[Task statement] Extract, unchanged, each line of the listing below from its first line through the line that contains "Within PBE force theorem, Monte Carlo, CsFeF4", inclusive, and nothing else.

[Records to process]
**********

DFT results

CrVBr4 in C2/c (transition: Néel) was studied in PBE force theorem, Monte Carlo, where its Néel temperature by the force theorem equals 130 K.
Within PBE force theorem, Monte Carlo, Fe3CrO6 in Pc (transition: Néel) is found to have a Néel temperature by the force theorem of 1169 K.
Within PBE force theorem, Monte Carlo, TaFeSi in Pnma (transition: Néel) is found to have a Néel temperature by the force theorem of 349 K.
Ti2Fe2GeAs in Pmc21 (transition: Néel) was studied in PBE force theorem, Monte Carlo, where its Néel temperature by the force theorem equals 478 K.
Within PBE force theorem, Monte Carlo, CsFeF4 in P4/mmm (transition: Néel) is found to have a Néel temperature by the force theorem of 481 K. As measured, CsFeF4 (α) has a Néel temperature of 160 K (magnetic susceptibility).
Within PBE force theorem, Monte Carlo, KPdCrF6 in R-3m (transition: Néel) is found to have a Néel temperature by the force theorem of 437 K.
Within PBE force theorem, Monte Carlo, Tl2MnPdF6 in P4/mmm (transition: Néel) is found to have a Néel temperature by the force theorem of 551 K.
Within PBE force theorem, Monte Carlo, K2Mn2CrS4 in Ibam (transition: Néel) is found to have a Néel temperature by the force theorem of 401 K.
Within PBE force theorem, Monte Carlo, hematite (Fe2O3) (transition: Néel) is found to have a Néel temperature by the force theorem of 1480 K. Experimentally, Fe2O3 (R-3c) has a Néel temperature of 950 K (α, to weak ferromagnet).
Mn2NiBe3 in P63/mmc (transition: Néel) was studied in PBE force theorem, Monte Carlo, where its Néel temperature by the force theorem equals 996 K.
Within PBE force theorem, Monte Carlo, MgNiO2 in P4/mmm (transition: Néel) is found to have a Néel temperature by the force theorem of 673 K.
Within PBE force theorem, Monte Carlo, SrMnIrO6 in P312 (transition: Néel) is found to have a Néel temperature by the force theorem of 278 K.
K2MnCl5 in P4/mmm (transition: Néel) was studied in PBE force theorem, Monte Carlo, where its Néel temperature by the force theorem equals 131 K.
Mn3CN in I4mm (transition: Néel) was studied in PBE force theorem, Monte Carlo, where its Néel temperature by the force theorem equals 880 K.
AgRuF7 in P21 (transition: Néel) was studied in PBE force theorem, Monte Carlo, where its Néel temperature by the force theorem equals 57 K.
β-CsCoO2 (transition: Néel) was studied in PBE force theorem, Monte Carlo, where its Néel temperature by the force theorem equals 113 K. Measurements on it find a Néel temperature of 423.7 K (by muon-spin relaxation).
Within PBE force theorem, Monte Carlo, Rb2Cr3S4 in Cm (transition: Néel) is found to have a Néel temperature by the force theorem of 216 K.
MnFe2Au in P4mm (transition: Néel) was studied in PBE force theorem, Monte Carlo, where its Néel temperature by the force theorem equals 836 K.
BaFe2O2S2 in Pmna (transition: Néel) was studied in PBE force theorem, Monte Carlo, where its Néel temperature by the force theorem equals 1089 K.
Within PBE force theorem, Monte Carlo, PbFeF7 in P21 (transition: Néel) is found to have a Néel temperature by the force theorem of 86 K.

Simulation summary

Rb2CdSnTe4 [I-42m] | AK13 | hole eff. mass (directional harmonic avg.): 1.094 m_0
NaMg2AlSeS3 [Cm], +1% biaxial strain in the (010) plane | HSE06 (remark: doubtful) | hole eff. mass (directional harmonic avg.): 1.751 m_0
Ba2LaTaO6 [C2/m], uniaxial strain ε = -1% along [100] | r2SCAN (remark: doubtful) | hole eff. mass (directional harmonic avg.): 1.575 m_0
MgCd2HgS4 [I-42m], +1.6% uniaxial strain along [100] | r2SCAN | hole eff. mass (directional harmonic avg.): 0.475 m_0 | optical transition energy (median): 6.083 eV | energy relative to the unstrained structure: 0.521 meV per atom | σ_uniaxial (tensile > 0): 0.457 GPa
SiH2Br2 [C2/c] | r²SCAN+D3(BJ)-ATM | hole eff. mass (directional harmonic avg.): 2.874 m_0
W3Se2Te4 [P3m1], uniaxial strain ε = +0.8% along [1-100] | rev-vdW-DF2 | hole eff. mass (directional harmonic avg.): 0.660 m_0 | energy relative to the unstrained structure: 0.659 meV per atom | σ_uniaxial (tensile > 0): 1.109 GPa
HgSnS [P3m1] | r2SCAN (remark: doubtful: the gap is so narrow that the bands may be inverted) | hole eff. mass (directional harmonic avg.): 0.454 m_0
CsCrS2O8 [P-3] | r2SCAN (remark: doubtful) | hole eff. mass (directional harmonic avg.): 6.974 m_0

1. InGa3As3Sb [Pm], S substituting for As (next to 3 Ga and 1 In), 1 in 12: r²SCAN unit-cell parameter a 6.815 Å, b 4.161 Å, lattice constant c 7.258 Å, average distance from the dopant site to its 4 nearest neighbors 2.585 Å, atomic volume change ΔΩ/Ω<sub>0</sub> 0.065 %
2. CuRhIrBa(11-20) surface [R3m, #160], 4.3-Å-thick slab: r²SCAN density of states N(E) averaged over approximately E<sub>F</sub> ± 0.2 eV 0.501 states/eV per atom, spin polarisation near the Fermi level -25.01 %, largest single-site spin moment (m<sub>max</sub>) 0.653 μB
3. InHf<sub>5</sub> [P4/mmm, #123], neutral point defect V<sub>In</sub>, simulation box of 24 atoms: r²SCAN average outward displacement of the defect's nearest neighbors -0.044 Å, largest host-atom relaxation distance 0.093 Å
4. Sr3NBi [P63/mmc]: r²SCAN average volume per atom 30 Å^3/atom
5. Hf<sub>3</sub>Si<sub>2</sub>, slab cut parallel to the (101) plane, around 8 angstroms thick, outermost hafnium swapped out for titanium: HSE calculated electronic band gap 0.0 eV
6. TiRbSe<sub>2</sub>(001) surface [C2/c, #15], 5.5-Å-thick slab: HSE03 net magnetic moment μ 0.2 μB per atom
7. layered lithium niobite, point defect Si<sub>O</sub>, site fraction 1/16: HSE calculated largest energy gap near the Fermi level 1.506 eV, calculated gap between the highest occupied and lowest unoccupied levels 0.475 eV
8. Zn<sub>4</sub>Ni<sub>2</sub>Y(001) surface [P4<sub>2</sub>/mnm, #136], 8.0-Å-thick slab: optPBE-vdW density of states N(E) averaged over approximately E<sub>F</sub> ± 0.2 eV 0.547 states/eV per atom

- Na2LiCr6O13 in C2/m, monoclinic: r²SCAN magnetization M 0.6 μB/atom
- MnRhCd2 in Fm-3m: LDA (VWN) magnetization M 0.9 μB/atom
- Co2Ag3Cu in P2/m, monoclinic, +2.25% shear strain between [100] and [010]: LDA magnetization M 0.6 μB/atom
- MnCoSn in P63/mmc, hexagonal: GGA-PBEsol magnetization M 1.1 μB/atom; vs lab value: saturation moment per atom = 0.7 μB (Ni2In type)
- Li2VO3 in Cc, monoclinic, spins alternating (001) planes: GGA-PBE magnetization M 0.0 μB/atom
- MnPt2Al in Fm-3m, cubic: GGA-PBE magnetization M 1.1 μB/atom
- MgEu4Ni in F-43m, cubic: PBE+U magnetization M 4.9 μB/atom
- Sr2HfRuO6 in I4/m, tetragonal, +1% biaxial strain in the (001) plane: GGA-PBE magnetization M 0.2 μB/atom
- SbVSe4 in P-6m2, +1% biaxial strain in the (11-20) plane: PBE+D3(BJ) magnetization M 0.2 μB/atom
- Heusler TiCo2Sn in Fm-3m: LAK magnetization M 0.5 μB/atom; vs lab value: saturation moment per atom = 0.482 μB (L2_1)
- Fe6CoNi in P4/mmm, tetragonal: WC magnetization M 2.2 μB/atom
- CdFeF4 in I4/mcm, tetragonal: r²SCAN magnetization M 0.0 μB/atom
- cubic lanthanum manganite, at 12 GPa: LDA magnetization M 0.6 μB/atom
- cobalt trifluoride (CoF3) in R-3c, rhombohedral: GGA-PBE (remark: doubtful) magnetization M 0.5 μB/atom
- double perovskite Ba2NiMoO6, at 4 GPa: HSE magnetization M 0.2 μB/atom
- PtCoPd in I4mm: LDA magnetization M 0.9 μB/atom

DFT results

Formula; System; Functional; Maximum restoring force on SiCl3 [eV/Å]; Outward z-displacement of SiCl3 at the point of maximum force [Å]; Emission angle θ with respect to the surface normal as the SiCl3 comes clear [degrees]; Lateral kinetic energy of SiCl3 as it clears the surface [eV]; KE_rot + KE_vib of SiCl3 as it clears the surface [eV]; Lattice kinetic energy as the departing SiCl3 clears the slab [eV]
dimerized Si0.5Ge0.5(100) (2×1) precovered with one H per dimer atom and loaded with an additional 4.9 HCl per nm²; recoil ejection of SiCl3 from the surface, kick along the outward normal to the group SiCl3 as a whole, which has 1 Si-Ge bond to the surface and whose Si lies 1.18 Å below the highest atom, 1.22 nm² cell at 0 K, one trajectory after a recoil of 3.918 eV; r2SCAN molecular dynamics; 1.96; 0.800; 7; 0.00; 0.09; 0.53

**********

[Solution to the problem]
DFT results

CrVBr4 in C2/c (transition: Néel) was studied in PBE force theorem, Monte Carlo, where its Néel temperature by the force theorem equals 130 K.
Within PBE force theorem, Monte Carlo, Fe3CrO6 in Pc (transition: Néel) is found to have a Néel temperature by the force theorem of 1169 K.
Within PBE force theorem, Monte Carlo, TaFeSi in Pnma (transition: Néel) is found to have a Néel temperature by the force theorem of 349 K.
Ti2Fe2GeAs in Pmc21 (transition: Néel) was studied in PBE force theorem, Monte Carlo, where its Néel temperature by the force theorem equals 478 K.
Within PBE force theorem, Monte Carlo, CsFeF4 in P4/mmm (transition: Néel) is found to have a Néel temperature by the force theorem of 481 K. As measured, CsFeF4 (α) has a Néel temperature of 160 K (magnetic susceptibility).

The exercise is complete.